What are the admission requirements?
  • There are no academic admission requirements for HTLA! Students simply apply and admission is done by lottery.
Is there a "sibling preference" when it comes to admission to HTLA?
  • Siblings are automatically admitted.
Can a student with an IEP apply?
  • Yes. HTLA provides services to students with IEPs.
Is HTLA a Math/Science school?
  • HTLA is an inquiry-based school where the lines between "technical" and "academic" are deliberately blurred. While we encourage students with interests in math and science to apply, and while we provide exciting, cutting edge experiences in math and science, similar excitement and quality are to be found in the humanities and the arts. HTLA offers students a high quality broad-based education that will serve them in all phases of adult life.
What is curriculum integration?
  • Curriculum at HTLA is framed around answering questions and solving problems. Integration at HTLA means that we address issues as they are found in the real world-- in teams, studying questions and themes that cut across disciplines. In a well integrated curriculum unit, students experience pursuing one important question or theme in several classes.
I'd prefer to take college chemistry rather than 10th grade chemistry at HTLA. May I?
  • Because we believe in the value of teaching teams and project-based learning, we are very clear that students can take college courses in addition to our program, but not instead of our program.
What foreign language classes are offered?
  • HTLA students take Spanish 1 and 2. If a student wishes to take additional Spanish or another foreign language at a community college - in additon to HTLA Spanish 1 and 2--they may do so by obtaining a concurrent enrollment form from the academic counselor.
I already took physics (or algebra or geometry) in middle school, so I don't want to take it at HTLA.
  • While courses taken before HTLA may indeed be valuable, we believe that courses taken at other schools are not the equivalent of the HTLA experience. All entering 9th grade students must take the HTLA 9th grade curriculum.
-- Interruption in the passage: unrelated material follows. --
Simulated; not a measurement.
{"formula": "TiNiRhCu", "space_group": "Pmmm", "property": "optical response and colour of a metal", "method": {"name": "r²SCAN", "program": "dft", "known_error": "In our tests on 21 metals, its reflectance near 633 nm missed the measured one by 4 percentage points in the median, but by 19 to 28 in copper, TiN and AuAl₂, and in an earlier test by 38 in VN."}, "notes": ["The spectrum is that of independent particles, without local fields or spin–orbit coupling. The free electrons' damping isn't calculated, but taken as 0.1 eV. The transitions between bands are smeared by 0.1 eV, and their lifetimes, which would smooth peaks and dips, are left out.", "A reflectance is a flat surface's at normal incidence, and the colour is that of its mirror reflection in daylight. They and ε are means over polarisations. The film is free-standing and has that mean ε, and the sunlight is AM1.5G. The sphere is far smaller than the wavelength, and a value for a range is a mean over photon energy.", "r²SCAN puts the filled d bands of Cu too high, so any transitions from them begin too low, in a true metal by some tenths of an eV.", "The lowest plasmon is taken as the first energy at which ε₁ rises through zero with an ε₂ under 2, or under 5 if that zero is sharp."], "structure": {"cell": {"a": 3.458, "b": 3.734, "c": 3.903}, "sites": [["Ti", "1a", 0, 0, 0], ["Ni", "1d", 0.5, 0, 0.5], ["Rh", "1f", 0.5, 0.5, 0], ["Cu", "1g", 0, 0.5, 0.5]], "relaxed_in": "r²SCAN", "starting_structure": "a calculated one from the Alexandria database"}, "values": {"unscreened_plasma_energy_of_free_electrons_eV": 2.7, "least_unscreened_plasma_energy_over_polarisations_eV": 2.42, "polarisation_of_plasmon_and_onset": "along c", "lowest_plasmon_eV": null, "interband_onset_eV": null, "reflectance_percent": {"450 nm": 65, "550 nm": 69, "633 nm": 67, "650 nm": 66}, "permittivity_at_633_nm": {"ε1": 12, "ε2": 57}, "interband_ε2": {"0.5 eV": 11, "0.75 eV": 15, "1 eV": 25, "1.25 eV": 37, "1.5 eV": 47, "2 eV": 56, "3 eV": 22, "5 eV": 8.1}, "colour_CIELAB": {"L*": 86, "a*": -2, "b*": 2, "C*": 3}, "sunlight_absorbed_by_an_opaque_piece_percent": 37, "daylight_through_a_10_nm_film_percent": 7, "width_of_hyperbolic_range_eV": 0.0, "absorption_of_a_small_sphere_in_water_um2_per_um3": {"400 to 700 nm": 7.5, "700 to 1350 nm": 1.7}, "mean_interband_ε2_from_800_to_2500_nm": 27}, "ground_state": {"method": "r²SCAN", "program": "dft", "energy_above_hull_meV_per_atom": 23, "magnetic_order": "none"}, "notes_on_the_results": {"notes": ["The free electrons' plasma energy is 2.70 eV (2.4 along a, 2.7 along b and 3.0 along c). The plasmon is given for light polarised along c, where the crystal conducts best. That polarisation's ε₁ first rises through zero at 0.42 eV, but with an ε₂ of 22 that is too damped to count as a plasmon. That polarisation has no plasmon up to 24 eV.", "Up to 8 eV, the mean ε₂ of the transitions between bands has a local peak of 56 at 2.0 eV. For light polarised along c, the ε₂ of the transitions between bands is already over 1 at 0.3 eV, the lowest energy that is looked at, so no onset is given.", "At 633 nm, depending on the polarisation, it reflects 68% along a, 67% along b and 66% along c, a contrast of 2 points.", "The absorption of a small sphere of it in water has no strong, clear peak between 0.5 and 5 eV, but rises to 63 μm² per μm³ by 5 eV. The sphere's plasmon needs ε₁ near −3.5 and a small ε₂.", "From 2.04 eV to 2.15 eV, ε₁ is negative for one polarisation and positive for another, and that is the widest of several such stretches. But to count as hyperbolic it has to be larger in size than ε₂ in both, and no such range is 0.05 eV wide. Within that stretch it comes nearest at 2.12 eV, where ε is 1.6 + 69i along a, 2.1 + 53i along b and −1.6 + 41i along c."]}, "run_times": {"this_property": ["r²SCAN single point with independent-particle optics (4 atoms, 1,152 k-points, 576-point k-mesh for the optics, 68 bands, k·p interpolation between the k-points): 48 s on 4 vCPUs (AMD EPYC)."]}}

Why doesn't HTLA offer AP classes?
  • At HTLA we believe that AP classes are not the best path for a deep and broad education. Instead of preparing our students for an end of the semester test created by the College Board, we think that students are better served by engaging in interdisciplinary, inquiry and project-based instruction. This allows students to delve deeply into the curriculum. In addition, a student must earn at least a 3, 4, or 5 on the AP test to receive college credit for the course - if the college accepts AP test credits. We prefer that students take actual college courses - in the summer or after school - that are always accepted by colleges and universities.
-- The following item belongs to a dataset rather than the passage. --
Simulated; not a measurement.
{"formula": "Ba3Fe2InO8", "space_group": "P-3m1", "property": "magnetic ordering temperature, exchange couplings and magnons", "method": {"name": "r²SCAN+U (U = 2.5 eV on Fe) fit to collinear orders' energies, with a classical Monte Carlo", "program": "The DFT code and UppASD 6.0.2", "known_error": "On oxides and fluorides with a U it was mostly too low, and came within a quarter of the measured ordering temperature for 7 of 9 in our first test but only 1 of 11 in a second, where it gave 0.1 to 2 times the measured one, and it was far too high for a ferromagnetic iodide."}, "notes": ["The couplings are from the energies of collinear orders, with the relaxed crystal held. 13 runs were made, in cells of up to 28 atoms. The k-meshes have 90 to 240 points. The order's distortion, which is averaged out of the structure, is left out of these runs too. It lowers the calculated order, so the model can understate that order's stability and its ordering temperature.", "The Curie–Weiss temperature is much rougher than an ordering temperature, and can have the wrong sign where couplings compete.", "A coupling's neighbours are the number of such pairs that an atom of its first site has, on average.", "With the same couplings, quantum spins S would have mean-field and Curie–Weiss temperatures (S + 1)/S times as large as these classical ones.", "With a U the couplings and magnons may still be too strong. Classical spins order too low, which can hide that in the temperature.", "The remaining notes are on the crystal's structure and ground state.", "In our tests on oxides, the gap in r²SCAN with a U missed measured ones by 0.5 eV on average, and was about as often too wide as too narrow.", "r²SCAN+U can choose the wrong magnetic order, or give one to a crystal that really has none."], "caution": "Some of these results are doubtful; see the notes after them.", "structure": {"cell": {"a": 5.861, "c": 7.47}, "sites": [["Ba", "1a", 0, 0, 0], ["Ba", "2d", "1/3", "2/3", 0.3448], ["Fe", "2d", "1/3", "2/3", 0.7815], ["In", "1b", 0, 0, 0.5], ["O", "2d", "1/3", "2/3", 0.0176], ["O", "6i", 0.1666, 0.8334, 0.6782]], "relaxed_in": "r²SCAN+U (U = 2.5 eV on Fe)", "starting_structure": "a calculated one from the Alexandria database"}, "values": {"neel_temperature_K": 90, "mean_field_temperature_K": 187, "curie_weiss_temperature_K": 59, "model_keeps_the_order": true, "magnon_bandwidth_meV": 41, "fastest_magnon_speed_km_per_s": 9.6, "mean_spins_with_what_they_induce_μB": {"Fe": 4.5}, "chief_couplings": [{"pair": "Fe–Fe", "distance_Å": 5.4, "neighbours": 3, "spins": "67% opposed", "J_meV": -2.0}, {"pair": "Fe–Fe", "distance_Å": 5.86, "neighbours": 6, "spins": "67% opposed", "J_meV": -3.1}, {"pair": "Fe–Fe", "distance_Å": 7.97, "neighbours": 3, "spins": "parallel", "J_meV": 13.3}]}, "ground_state": {"method": "r²SCAN+U", "program": "dft", "energy_above_hull_meV_per_atom": 74, "magnetic_order": "antiferromagnetic"}, "notes_on_the_results": {"notes": ["They are fitted to E = −Σ J e·e over pairs of unit vectors, so a positive J favours parallel spins. There are 6 couplings, out to 8.0 Å, which take in those of longer bonds. Of the couplings, 3 are too small to tell from none, and taken as none. The fit misses the energies by 1.6 meV per spin, where those energies span 51 meV per spin. So large a misfit could hide weak couplings that matter, so the results are rough. In this method it is a metal, whose couplings can reach much further than these cells show, so the fit is rougher than an insulator's.", "All of one atom's couplings add up to: Fe +48.3 meV. In such a sum each counts as positive where it favours this order. In the model, parallel spins lie 16 meV per spin above this order, with the structure held.", "In the model this order is stable against every small turn, so no spiral, canting or other order lies lower.", "In one direction its order has next to no stiffness, since its layers or chains are hardly coupled or since couplings cancel, and a lone layer or chain of such spins never quite orders. So the Monte Carlo's figure is only an estimate: the temperature at which the order spreads across the finite sample that was simulated, or across one of its layers. Whether and where the real crystal orders would depend on its anisotropy and on quantum fluctuations, which are left out.", "The magnons are from linear spin-wave theory without anisotropy. The long waves' speed in the slowest direction couldn't be settled. The higher magnons would be broadened by the electrons' spin flips.", "The remaining notes are on the crystal's structure and ground state.", "In its magnetic order, a distortion strains the crystal by up to 1.1% and shifts atoms by up to 0.07 Å, which is averaged out in the structure that is given."]}, "run_times": {"this_property": ["r²SCAN+U single point, 13 runs (spin-polarised): from 23 s (28 atoms, 96 k-points) to 2.6 min (28 atoms, 144 k-points) on 16 vCPUs (Intel Xeon), summing to 13 min.", "UppASD, classical Heisenberg Monte Carlo temperature scan with the model's ground state and spin waves (4 spins and 24 couplings per cell, supercells of some thousands of spins): 62 s on 16 vCPUs (AMD EPYC).", "Together these used 3.8 vCPU-hours."]}}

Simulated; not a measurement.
{"property": "adsorption energy beyond DFT", "adsorbate": "H2O", "adsorbate_name": "water", "adsorbate_formula": "H2O", "surface": "bare Ta(110)", "series": ["Adsorption of the hydrides of C, N, O and F on bare Ta(110), changing the element", "Adsorption of water and the alcohols, ROH, on bare Ta(110), changing the group R", "Adsorption of OHx on bare Ta(110), changing the number of H", "Adsorption of oxidants on bare Ta(110), changing the oxidant", "Adsorption of H2O on the close-packed faces of bare metals, changing the metal"], "definition": "The energy of the slab with one adsorbate, less those of the relaxed clean slab and the free adsorbate, so that a negative one means binding. It has no zero-point, thermal or spin–orbit term.", "slab": "The slab was cut from the bulk crystal, with 4 atomic layers. The lowest 2 are held at the bulk's places. Its cell has 64 Ta, and one adsorbate on one side, which is 0.81 per nm².", "structures": "A value beyond DFT is from single points on r²SCAN+rVV10's lattice and structures, and not at its own minimum. The structure with the adsorbate is the lowest found in which it stays whole, from poses that learned potentials proposed. Its O is bonded to 2 Ta of the surface.", "methods": {"RPA": "Exact exchange and the RPA's correlation on PBEsol's orbitals, with PAW, cutoffs of 570 eV for the orbitals and 200 eV for the response, and the DFT code's own corrections for that cutoff and for the mesh. It takes the whole slab, without spin, in a cell 22 Å high, with a shifted 2×2 mesh, and the free adsorbate in a box. The slab has Fermi–Dirac smearing of 0.1 eV.", "the functionals": "Plane-wave PAW DFT, with a dipole correction and Gaussian smearing of 0.2 eV, extrapolated to none. r²SCAN+rVV10 relaxed the slabs at a cutoff of 570 eV with a shifted 3×3 mesh. rev-vdW-DF2, vdW-DF2 and RPBE each relaxed the lowest structure and its references again, with no search of its own (so a looser form may be lower in it) and with the slab scaled to its own lattice, at 510 eV (570 for vdW-DF2). The free adsorbate is in a box, at Γ with 0.01 eV of smearing. The DFT code's cutoffs are the middle of a smooth edge, and its single points have its search for lower electronic states. The slab's runs have no spin."}, "known_errors": {"beyond DFT": "This sort of face and adsorbate is unchecked against measurements. Against 16 measured energies of NH₃ and small organic molecules on Cu, Ag, Au and Pt, RPA erred by 0.12 eV (18%) on average, and missed our marks for changes between like cases; r²SCAN+rVV10 erred by 0.22 eV (31%) in the same cases. In tests of convergence alone, a finer mesh or a higher response cutoff moved the RPA by 0.01 eV (1%) on average.", "the functionals": "Against 16 measured energies of NH₃ and small organic molecules on Cu, Ag, Au and Pt, r²SCAN+rVV10 failed our check. It missed them by 0.22 eV on average (31% of their mean), always binding too strongly, and changes between like cases by 0.22 eV (42%). The other methods' errors in the energies were 11% in rev-vdW-DF2, 34% in vdW-DF2 and 55% in RPBE (4 cases). Against the RPA on its own structures, on Cu, Ru, Mo and TiN, r²SCAN+rVV10 bound molecules more strongly by 0.42 eV on average (44%, in 38 cases), and atoms and radicals by 0.45 eV (12%, in 17). rev-vdW-DF2 did so by 21% and 13%. In 70 random cases, two searches that were at least as thorough as this one differed by over 0.05 eV in five (by up to 1.2 eV, or about 50%), and in a sixth only one of them found a minimum with the molecule whole. So a lower structure is missed in a few per cent or more. In 25 cases, 1.3 to 2 times the area moved the energy by 0.02 eV on average (1%), and 0.19 at most. On ten metallic faces two more held layers moved CO's and O's energies by 0.06 eV on average (2%), and by 0.13 at most."}, "notes": ["In r²SCAN+rVV10 the search also met a lower product of a reaction, so the whole adsorbate is at best metastable."], "adsorption_energy_eV": {"RPA": -0.57, "r²SCAN+rVV10": -0.88, "rev-vdW-DF2": -0.69, "vdW-DF2": -0.47, "RPBE": -0.27}, "agreement": "All the methods agree on the sign.", "structure": {"about": "In Å, from the slab's nearest atom, with z along the outward normal.", "cell_ang": [[11.41, 0.0, 0.0], [-3.803, 10.757, 0.0], [0.0, 0.0, 24.0]], "adsorbate": ["O -0.48 1.38 1.91", "H 0.30 1.56 2.46", "H -1.26 1.20 2.47"], "nearest_atoms_of_the_slab": ["Ta 0.00 0.00 0.00", "Ta -0.98 2.77 0.00", "Ta 1.98 2.74 -0.10", "Ta -2.95 0.04 -0.10", "Ta 2.83 0.03 -0.05", "Ta -3.81 2.74 -0.05", "Ta 0.94 1.38 -2.27", "Ta -1.91 1.39 -2.27", "Ta -1.90 -2.64 -0.05", "Ta 0.92 5.41 -0.05"]}, "run_times": ["the RPA on PBEsol's orbitals, in the DFT code, 2 runs (64 to 67 atoms): 235 to 254 s each on one H200.", "the RPA on PBEsol's orbitals, for the free adsorbate, in the DFT code (3 atoms): 14 s on one H200."]}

Won't I be at a disadvantage because I do not have the additional points on my GPA because I haven't taken AP classes?
  • No. There is no difference between the additional grade point given for AP classes and the additional grade point that is given for honors level classes. Any student may enter into an "honors contract" with their teacher. After fulfilling the contract (often an additional project or reseach and presentation) you will receive honors credit and the additional grade point on your transcript.
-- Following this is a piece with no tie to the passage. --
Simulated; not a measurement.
{"material": "amorphous Hf₅₆La₄₄ oxide", "family": "amorphous high-κ oxides", "design": {"base": "Hf", "second": "La", "second_percent": 44, "third": null, "third_percent": 0, "fourth": null, "fourth_percent": 0, "nitrogen": 0}, "nominal_atomic_percent": {"Hf": 20.14, "La": 15.83, "O": 64.03}, "method": "The learned potential PET-MAD-S 1.6 cooled 6 melts of about 101 atoms (starting temperature 4300 to 4500 K) at 95 to 98 K/ps, with its pressure corrected to DFT's, to 45% of their starting temperature, and then to 300 K in a few ps. r²SCAN+rVV10 then relaxed each glass's atoms and volume at 0 K. Springs kept the hot anions from pairing. So fast a quench leaves more disorder than a real glass has, and the composition may really crystallise or unmix. VASP then calculated the cells in r²SCAN+rVV10 at one k-point, without spin. A cell counts as relaxed if no force is over 0.15 eV/Å. A learned potential proposes how the ions follow a strain or a field, and directions in which it slides are pinned. That can leave one cell's modulus a fifth too high. The moduli are Voigt's averages, an upper bound. Neighbours are counted within 1.32 times the cation's usual distance to its three nearest anions, and their means are over the cations. The mean bond length averages each kind of bond's median. The formation energy is from the elements' crystals and molecules, whose runs had their own cutoff and k-meshes, with no correction. The electrons' responses are plain r²SCAN's. The spectrum is of independent electrons on a finer mesh, with the empty bands raised by HSE06's shift. Tauc's line is fitted where α is 30,000 to 200,000 per cm, and no gap is given where it ends well below the cells' lowest transitions. The index is at 633 nm, from ε∞ in a finite field, with that spectrum's dispersion.", "check_against_measurements": {"summary": "Against measurements on dense films and bulk glasses of oxides and oxynitrides, this method's mean error, and its root-mean-square error in a change, were: density 1% low and 5% (45 cases); Young's modulus 18% low and 21% (29 cases); index 1% high and 3% (34 cases); dielectric constant κ 3% low and 37% (76 cases); Tauc gap 13% low and 23% (31 cases, and 1 with no value). Over amorphous materials of all sorts, they were 1% high and 2% for 50 bond lengths, and 1% high and 13% for 53 coordination numbers. No formation energy or thermal conductivity was compared.", "properties": {"density": {"bar": "met", "least_change_taken_as_resolved": "12%"}, "Young's modulus": {"bar": "missed, with an error in a change of 21% (23% among films), against a bar of 11% and 64% for predicting no change", "least_change_taken_as_resolved": "26%"}, "refractive index": {"bar": "missed, with an error in a change of 4.1% among films, against a bar of 3.5% and 19% for predicting no change", "least_change_taken_as_resolved": "7%"}, "dielectric constant κ": {"bar": "missed, with an error in a change of 37% (45% among films), against a bar of 15% and 90% for predicting no change", "least_change_taken_as_resolved": "57%"}, "Tauc gap": {"bar": "missed, with an error in a change of 23%, against a bar of 9% and 39% for predicting no change", "least_change_taken_as_resolved": "26%"}, "mean bond length": {"bar": "missed, with an error in a change of 2.7% among films, against a bar of 2% and 22% for predicting no change", "least_change_taken_as_resolved": "4%"}, "mean coordination number": {"bar": "missed, with an error in a change of 13% (15% among films), against a bar of 10% and 69% for predicting no change", "least_change_taken_as_resolved": "17%"}}}, "known_limit": "In the comparison with measurements, five of nine films with much La or Zr had a calculated κ of 1.6 to 1.8 times the measured one, though two of LaLuO₃ had a third too little. So a rise in κ that comes from adding either may not be real.", "density_g_per_cm3": {"mean": 7.923, "standard_error": 0.068, "cells": 6}, "youngs_modulus_gpa": {"mean": 104.58, "standard_error": 1.757, "cells": 6}, "refractive_index": {"mean": 2.062, "standard_error": 0.009, "cells": 4}, "static_dielectric_constant": {"mean": 22.647, "standard_error": 0.714, "cells": 4}, "tauc_gap_ev": {"mean": 5.411, "standard_error": 0.113, "cells": 4}, "mean_coordination": {"mean": 6.578, "standard_error": 0.057, "cells": 6}, "mean_bond_length_angstrom": {"mean": 2.294, "standard_error": 0.003, "cells": 6}, "formation_energy_ev_per_atom": {"mean": -3.761, "standard_error": 0.006, "cells": 6}, "reuss_lower_bound_on_youngs_modulus_gpa": 89.586, "neighbours": {"Hf": {"O": {"number": 5.992, "median_distance_angstrom": 2.086}}, "La": {"O": {"number": 7.323, "median_distance_angstrom": 2.51}}, "O": {"Hf": {"number": 1.884, "median_distance_angstrom": 2.086}, "La": {"number": 1.812, "median_distance_angstrom": 2.51}}}, "spectrum": {"note": "Near and below the gap it includes the defect states that so fast a quench leaves.", "photon_energy_ev": [4.4, 4.9, 5.4, 5.9, 6.4, 6.9, 7.4, 7.9, 8.4], "epsilon_2": [0.0, 0.001, 0.047, 0.358, 1.318, 3.043, 4.429, 4.829, 4.96]}, "notes_on_the_results": {"remarks": ["HSE06's highest filled and lowest empty levels at Γ, which may be a defect's, lie 5.33, 5.23, 4.93, 5.42 eV apart in the cells. It puts the six levels on each side of the gap 1.12 eV further apart, on average, than r²SCAN does.", "Tauc's line is fitted to the cells' mean r²SCAN spectrum of independent electrons, raised by that much, where α is 30,000 to 200,000 cm⁻¹. α first reaches 10,000 cm⁻¹ at 5.55 eV and 100,000 cm⁻¹ at 6.25 eV.", "The cells' own indices are 2.055, 2.041, 2.081, 2.069, and those cells' mean density is 7.861 g/cm³."]}, "run_times": ["melt and quench on the learned potential PET-MAD-S 1.6 (with VASP's single points, to correct its pressure), 6 runs (100 to 103 atoms): 4,343 to 6,221 s each on 4 vCPUs (AMD EPYC, Intel Xeon).", "r²SCAN+rVV10 relaxation in VASP, 6 runs (100 to 103 atoms): 764 to 2,795 s each on 16 vCPUs (AMD EPYC, Intel Xeon).", "r²SCAN response to a field in VASP, 4 runs (100 to 103 atoms): 1,540 to 2,654 s each on 16 vCPUs (AMD EPYC, Intel Xeon).", "r²SCAN+rVV10 force constants in VASP, 4 runs (100 to 103 atoms): 1,345 to 2,036 s each on 16 vCPUs (AMD EPYC, Intel Xeon).", "r²SCAN+rVV10 elastic constants in VASP, 6 runs (100 to 103 atoms): 1,595 to 5,427 s each on 16 vCPUs (AMD EPYC, Intel Xeon).", "HSE06 levels in VASP, 4 runs (100 to 103 atoms): 371 to 527 s each on 16 vCPUs (AMD EPYC).", "r²SCAN optical spectrum in VASP, 4 runs (100 to 103 atoms): 1,037 to 1,358 s each on 16 vCPUs (AMD EPYC, Intel Xeon)."]}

Will HTLA's unique approach harm students' chances of getting into the college of their choice?
  • Thus far, 100% of HTLA graduates have been accepted to a 2 or 4 year college. A complete list of colleges and universities where HTLA students have been accepted can be found on our profile (under "College Counseling").
Are there sports teams at HTLA?
  • No.
Can I go to another school and play on their team?
  • No.
What is the school uniform?
  • Beige khaki pants or skirt and navy blue, light blue, white, or black polo shirts. HTLA sells white and navy blue polo shirts in the main office for $22.00, but students are not required to wear a polo shirt with the HTLA logo. Sweatshirts are not allowed nor are hooded jackets. Student may wear a white, blue, or black sweater or jacket over their uniform.